On a separate note, if it helps understanding, the decision to have Caddy bail out on a bad config is intentional. The reasoning behind it is that if there’s a problem, it’s important for the admin setting it up to deal with it straight away.

It’s also important to note that there’s a big difference between a service restart and container recycling. When you restart a Docker container, you’re not restarting the service, you’re shutting down the service and starting it again. Caddy can’t offer any graceful handling for configuration changes during this process without abandoning the principle of bailing out on a misconfiguration at startup, since you’ve killed its process and it can’t exactly persist the previous configuration.

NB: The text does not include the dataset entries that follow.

A fitted model's guesses for real and hypothetical materials (not calculations)

With ML-r²SCAN, we obtain for V₆CrAl₂(0001) (space group P3̄m1) an E_surf of 2.4 J m-2. Calculations on Mg₅Sb₄O₁₅ (space group P1) with ML-PBEsol+U (remark: without LO-TO splitting) yield a maximum zone-center phonon frequency (no LO-TO splitting) of 783 cm^-1. Calculations on C₃H₉AsN₆O₄ (space group P1̄) with ML-r²SCAN+rVV10 yield a m_h* of 11 m₀. With ML-r²SCAN, we obtain for Ca in Mo at 600 K a free energy of grain boundary segregation of -1.5 eV. Calculations on Mn3Rh (space group Cmcm) with ML-HSE yield a predicted band-gap energy of 0.0 eV. With ML-r²SCAN+rVV10, we obtain for BaAg2BiSb (space group P3m1) a predicted band-gap energy of 0.0 eV. With ML-r²SCAN with HSE06 band edges, we obtain for C incorporated on the O sublattice in Ca₃Zn₃Te₂O₁₂ garnet (growth conditions giving the lowest defect formation energy) (remark: further charges may be stable) a defect formation energy E^f for a mid-gap Fermi level of 5.6 eV. With ML-r²SCAN, we obtain for Cs₂Nb₂W₆C₁₃ (space group P6/mmm) a predicted band-gap energy of 0.0 eV. Calculations on BFeWRe (space group R3̄) with ML-r²SCAN yield a bulk modulus B of 286 GPa. Calculations on F incorporated on the O sublattice in dimagnesium diphosphate (Mg₂P₂O₇) (space group C2/m) with ML-HSE (remark: further charges may be stable) yield a (0/-) defect level above the top of the valence band of 4.7 eV. With ML-HSE, we obtain for Mn incorporated on the Mo sublattice in Sr₃MoN₄ (space group Pmn2₁) (remark: further charges may be stable) a (+/0) defect level above the top of the valence band of 0.7 eV. Calculations on the spinel-type MgAl₂O₄(001)/CuAu(101) interface with ML-r²SCAN+rVV10 (remark: this method failed a lab check) yield a work of separation W_sep of 0.7 J m-2. With ML-r²SCAN, we obtain for Ba₉Zr₆TaPb₁₀O₃₆ (space group C2/c) a predicted band-gap energy of 0.0 eV. Calculations on Cu₂InGaO₄ (space group P3̄m1) with ML-r²SCAN+rVV10 yield a m_h* of 3.1 m₀. Calculations on ZrO₂ covered by Pt₃Nb with ML-r²SCAN (remark: a learned potential made the glass; this method failed a lab check) yield an eWF of 4.6 eV. With ML-HSE, we obtain for Sr₃FeNbO₇ (space group Fmm2) an ε_inf of 4.3. With an ML model of a dielectric-dependent hybrid with spin–orbit coupling, we obtain for the SrZr₀.₅Sn₀.₅O₃/K₀.₅Ag₀.₅Nb₀.₂₅Sb₀.₇₅O₃ interface grown on BaTiO₃(001) (remark: this method failed a lab check) a valence band lineup (SrZr₀.₅Sn₀.₅O₃ measured from K₀.₅Ag₀.₅Nb₀.₂₅Sb₀.₇₅O₃) of -0.7 eV. Calculations on the Hf₀.₆Ho₀.₄O₁.₁N₀.₄₇/4H-SiC insulator-semiconductor interface with ML-r²SCAN with hybrid band edges (remark: a learned potential made the glass; this method failed a lab check; 4f levels left out) yield a conduction-band offset ΔE_c (Hf₀.₆Ho₀.₄O₁.₁N₀.₄₇ relative to 4H-SiC) of 0.1 eV. Calculations on I-43d Y2C3(110) on Pa-3 ZnSe2(100) with ML-r²SCAN+rVV10 (remark: this method failed a lab check) yield a work of separation W_sep of 3.1 J m-2. Calculations on B–Si–Li–O glass (17.9 at.% B, 17.5 at.% Si, 1.9 at.% Li and 62.8 at.% O) with ML-r²SCAN with HSE06's shift (remark: a learned potential made the glass; this method failed a lab check) yield a predicted optical band gap E_g from the Tauc plot of 8.1 eV. Calculations on amorphous Ge27Al8Te4S59Se2 with an ML model of a learned potential yield a density of 2.8 g cm⁻³. With ML-r²SCAN, we obtain for TiTa₃Pt₄ (space group Pmm2) a rigidity modulus of 102 GPa. Calculations on Si–Zr–Al–O glass (21.2 at.% Si, 7.9 at.% Zr, 5.1 at.% Al and 65.8 at.% O) with ML-r²SCAN+rVV10 (remark: a learned potential made the glass) yield a formation energy of -3.1 eV per atom. With ML-GGA-PBEsol, we obtain for Cu₂Ir₂Pt (space group I4/mmm) a predicted band-gap energy of 0.0 eV. With ML-r²SCAN, we obtain for Sc₁₅Cu₁₀C₃S₁₈ (space group P4̄m2) a ΔE_f of -1.4 eV per atom. With ML-HSE, we obtain for Th4Ti3Ge2N12 (space group Cm) a predicted band-gap energy of 2.1 eV. Calculations on AgCs5I6 (space group C2/m) with ML-r²SCAN+rVV10 yield a ΔE_f of -1.5 eV per atom. Calculations on HfO₂ covered by crystalline TiZrSb₂ with ML-r²SCAN (remark: a learned potential made the glass; this method failed a lab check) yield an eWF of 3.7 eV. With ML-r²SCAN with HSE06 band edges, we obtain for Ga on Si's site in GaSiAsO5 (space group P21) (in the growth that favours it most) (remark: further charges may be stable) a defect formation energy E^f for a mid-gap Fermi level of 0.5 eV. Calculations on Cs2NiO3 (space group Cmcm) with ML-r²SCAN+U yield a bulk modulus B of 33 GPa. Calculations on O incorporated on the F sublattice in rhodium(III) fluoride (RhF₃) (space group R3̄c) with ML-r²SCAN with HSE06 band edges (remark: further charges may be stable) yield a (+/0) defect level above the top of the valence band of 0.6 eV. Calculations on Li₂SnI₄ (space group P2₁/m) with ML-r²SCAN+rVV10 yield a m_h* of 0.9 m₀.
## cubic Cd3ZnTe4 (P-43m, No. 215), Al_Zn
ML-r2SCAN+rVV10 with HSE06 band edges results
remark: further charges may be stable
ε(+1/0) − Ev: 1.7 eV

## Ba3CaC4N8 (I-4m2), Sc on Ba's site
ML-HSE06 results
remark: further charges may be stable
ε(+1/0) − Ev: 3.6 eV

## cubic Ga7AlP8 (F-43m, No. 216), P_i
ML-HSE06 results
remark: further charges may be stable
ε(+1/0) − Ev: 0.9 eV

## hexagonal Sr3(YTe3)P (P63/mmc, No. 194), Vac_P
ML-DD-RSH-CAM results
remark: further charges may be stable
ε(+1/0) − Ev: 1.7 eV

## HgZn2Se3 (Cc), Y on Hg's site
ML-HSE06 results
remark: further charges may be stable
ε(+1/0) − Ev: 1.4 eV

## triclinic KLi4NbO5 (P-1, No. 2), Vac_O
ML-DD-RSH-CAM results
remark: further charges may be stable
ε(+1/0) − Ev: 4.8 eV

## HgCd2O3 (R-3m), F on O's site
ML-HSE06 results
remark: further charges may be stable
ε(+1/0) − Ev: 1.3 eV

## triclinic Ba2InPuO6 (P-1, No. 2), Li_i
ML-HSE06 results
remark: further charges may be stable
ε(+1/0) − Ev: 2.4 eV

## rhombohedral Mg3Cd2O5 (R-3m, No. 166), O_i
ML-HSE06 results
remark: further charges may be stable
ε(+1/0) − Ev: 0.5 eV

## beta-B2HfO5, B_i
ML-HSE06 results
remark: further charges may be stable
ε(+1/0) − Ev: 4.9 eV

## tetragonal SnAs2 (I4122, No. 98), Vac_As
ML-DD-RSH-CAM results
remark: further charges may be stable
ε(+1/0) − Ev: 0.5 eV

## monoclinic P2S7 (P21/c, No. 14), Cl_S
ML-r2SCAN+rVV10 with HSE06 band edges results
remark: further charges may be stable
ε(+1/0) − Ev: 1.6 eV

## rhombohedral CoAlN2 (R-3m, No. 166), Si_N
ML-HSE06 results
remark: further charges may be stable
ε(+1/0) − Ev: 1.4 eV

## tetragonal MgNiS2 (I-42m, No. 121), I_S
ML-r2SCAN with HSE06 band edges results
remark: further charges may be stable
ε(+1/0) − Ev: 1.9 eV

## KNaTe (P4/nmm), Sr on Na's site
ML-r2SCAN+rVV10 with HSE06 band edges results
remark: further charges may be stable
ε(+1/0) − Ev: 2.9 eV

## rhombohedral RbPt2S3 (R-3m, No. 166), Cl_S
ML-r2SCAN with HSE06 band edges results
remark: further charges may be stable
ε(+1/0) − Ev: 1.2 eV

## rhombohedral CaCd4Te5 (R3m, No. 160), Te_Cd
ML-r2SCAN+rVV10 with HSE06 band edges results
remark: further charges may be stable
ε(+1/0) − Ev: 0.4 eV

## rhombohedral CaSi(BO3)2 (R-3, No. 148), Y_Ca
ML-r2SCAN with HSE06 band edges results
remark: further charges may be stable
ε(+1/0) − Ev: 6.7 eV

## orthorhombic SiSe2 (Ibam, No. 72), Cr_Si
ML-HSE06 results
remark: further charges may be stable
ε(+1/0) − Ev: 0.0 eV

## orthorhombic CdZnO2 (Pna21, No. 33), In_Cd
ML-HSE06 results
remark: further charges may be stable
ε(+1/0) − Ev: 1.6 eV

## KNdS2 (R-3m), Zr on Nd's site
ML-r2SCAN+rVV10 with HSE06 band edges results
remark: further charges may be stable; 4f levels left out
ε(+1/0) − Ev: 2.6 eV

## orthorhombic LaGaO3 (Pnma, No. 62), Ga_La
ML-r2SCAN with HSE06 band edges results
remark: further charges may be stable
ε(+1/0) − Ev: 0.8 eV

## Sr2PbS4 (Pnma), Pb vacancy
ML-HSE06 results
remark: further charges may be stable
ε(+1/0) − Ev: 1.5 eV

## monoclinic Cd2Ge2As3P (C2, No. 5), Al_Ge
ML-r2SCAN+rVV10 with HSE06 band edges results
remark: further charges may be stable
ε(+1/0) − Ev: 0.0 eV

## hexagonal MgSe (P63mc, No. 186), Mg-site vanadium
ML-HSE06 results
remark: further charges may be stable
ε(+1/0) − Ev: 1.7 eV

## La5O2NSe4 (C2/m), O vacancy
ML-r2SCAN with HSE06 band edges results
remark: further charges may be stable
ε(+1/0) − Ev: 2.2 eV

## monoclinic K3La2CeS6 (C2/m, No. 12), H_S
ML-HSE06 results
remark: further charges may be stable
ε(+1/0) − Ev: 1.7 eV

## chalcopyrite AgInTe2, Mg_In
ML-r2SCAN+rVV10 with HSE06 band edges results
remark: further charges may be stable
ε(+1/0) − Ev: 0.0 eV

## orthorhombic GeSe (Pnma, No. 62), Al_Ge
ML-HSE06 results
remark: further charges may be stable
ε(+1/0) − Ev: 0.6 eV

## rhombohedral Al2S3 (R3m, No. 160), S_Al
ML-r2SCAN with HSE06 band edges results
remark: further charges may be stable
ε(+1/0) − Ev: 0.9 eV

## tetragonal Sm2Ti2O5S2 (I4/mmm, No. 139), H_i
ML-HSE06 results
remark: further charges may be stable; 4f levels left out
ε(+1/0) − Ev: 2.0 eV

## tetragonal Ca3Bi2O6 (I4/mmm, No. 139), Ba_Ca
ML-DD-RSH-CAM results
remark: further charges may be stable
ε(+1/0) − Ev: 0.3 eV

If your heart is set on using container recycling to update configuration, you could consider a different architecture, one that’s more resilient to these kinds of configuration failures.

Since the main problem in your case seems to be TLS misconfiguration, you could do something like this, I wrote about some time ago:

Best practise for multiple tenant, multiple HTTPS domain server?

If I were going to set up a massively multi-tenanted fully-HTTPS shared hosting service, I would probably put Caddy in front with a really simple file:
:80, 443 {
  tls {
    max_certs [some large number]
  }
  proxy / http://haproxy:80 {
    transparent
  }
}
This would make startup pretty fast. I expect I would set [some large number] to the weekly rate-limit of LetsEncrypt and restart Caddy once a week.

A host-permissive, On-Demand TLS setup at the edge has minimal points of failure and starts up regardless of certificate-on-disk or network status - the point of failure for TLS issues would be delayed to client connection time. The configuration would be unlikely to change in the long run, too.

Instead of proxying back to HAProxy, send traffic back to your main Caddy instance - the one with all your individual site configuration - and use HTTP or self-signed over an internal network between the two. You can then muck around with your configuration all you like (assuming the Caddyfile syntax is correct…), and recycle both containers at will without fear of being unable to bring them back up properly due to TLS misconfiguration.